You may know that Ghostbusters is one of my favorite movies of all time. So this summer I played Ghostbusters for Theo for the first time. He liked it quite a bit, and watched it several times. Then in July when we decided to start planning our Halloween costumes, I asked him what he wanted to be. When he boldly announced that he wanted to be a Ghostbuster, there was no stopping me.
Soon I had formulated a plan that was gloriously epic and amazingly awesome. It has also cost me a large amount of marital capital and many long nights slaving over my workbench.
So Theo is a Ghostbuster, obviously. Lily is just a baby ghost, we wanted to make a slimer outfit for her but ran out of time. If you don't know what I am dressed as or why Jessica is dressed as Lady Liberty, please rent Ghostbusters and Ghostbusters II immediately.

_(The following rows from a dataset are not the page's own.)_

Calculated properties

Ga3AlPAs3 in R3m (+1.2% biaxial strain in the (11-20) plane) was studied in DFT-PBEsol, where its energy relative to the unstrained cell equals 3.086 meV/atom and its mean in-plane stress, positive in tension equals 1.844 GPa.
Within EAM (force field), intermetallic Fe4Pd3Pt in C222, No. 21 is found to have a volume of 13 Å³/atom.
DFT results

According to PET-MAD-S 1.6 (machine-learned potential), La substituting for Sr in SrTaNO2 (I4cm) (1 in 8) has a substitution energy of -0.51 eV.

According to PBEsol+DMFT, a neutral Rh vacancy in RhPO5 (C2/c) (28-atom cell) has a largest lasting moment of a d shell in the paramagnet of 0.120 μB and a largest instantaneous moment of a d shell of 1.398 μB.

At the rVV10 level, LaSc3H4I8 (Imm2) shows a computed band gap of 1.92 eV.

At the r2SCAN meta-GGA level, a V_Ru^0 center (next to 9 Al, 1 Ni and 4 Ru) in Ru2NiAgAl6 (Amm2) (30-atom simulation cell) shows a mean outward shift of the defect site's first shell of neighbours of -0.043 Å and a largest shift of a host atom of 0.223 Å.

At the GGA-PBEsol level, a (11-20) slab of Ta4SnC2P (P-6m2) (slab thickness = 4.9 Å) shows a work function of 3.94 eV.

Theo is clad in his jumpsuit with authentic "No Ghosts" patch and custom embroidered name tag courtesy of Grandma W. The main prop of course is the pint-sized proton pack.
I spent about 80 hours making this thing, which features chase lights on the cyclotron, a light-up panel on the gun, blue LEDs (sadly not chasing) for the power cell, and a three-color cycling LED for the gun blaster on its own switch. Theo loves the switches.
Here it is after two days of fairly heavy use. I admit it's fairly ugly, but everyone we met recognized him right away, and plenty of kids and dads were in awe of the thing. I am crazy to spend so much time on a thing that a three year old will be using for games involving combat.
(Lily is cut out of this picture which a passerby kindly took)
The statue of liberty just took Jessica a lot of hours of searching for the perfectly colored sheet, and a few hours to make the crown and the torch, which I painted.
Lily's costume is just a simple draped fabric, as I didn't think she'd likely tolerate a proper hooded ghost costume.
Mine, however, is characteristically unpractical. I shaved my head for it, and actually had to fit in the passenger seat of our little car when we drove to our parties on Friday night. Unfortunately the crotch ripped and I was losing stuffing all over the place.
I just have to say, if anyone else calls me dough-boy and pushes my tummy this week I'll punch them in the mouth. Serious.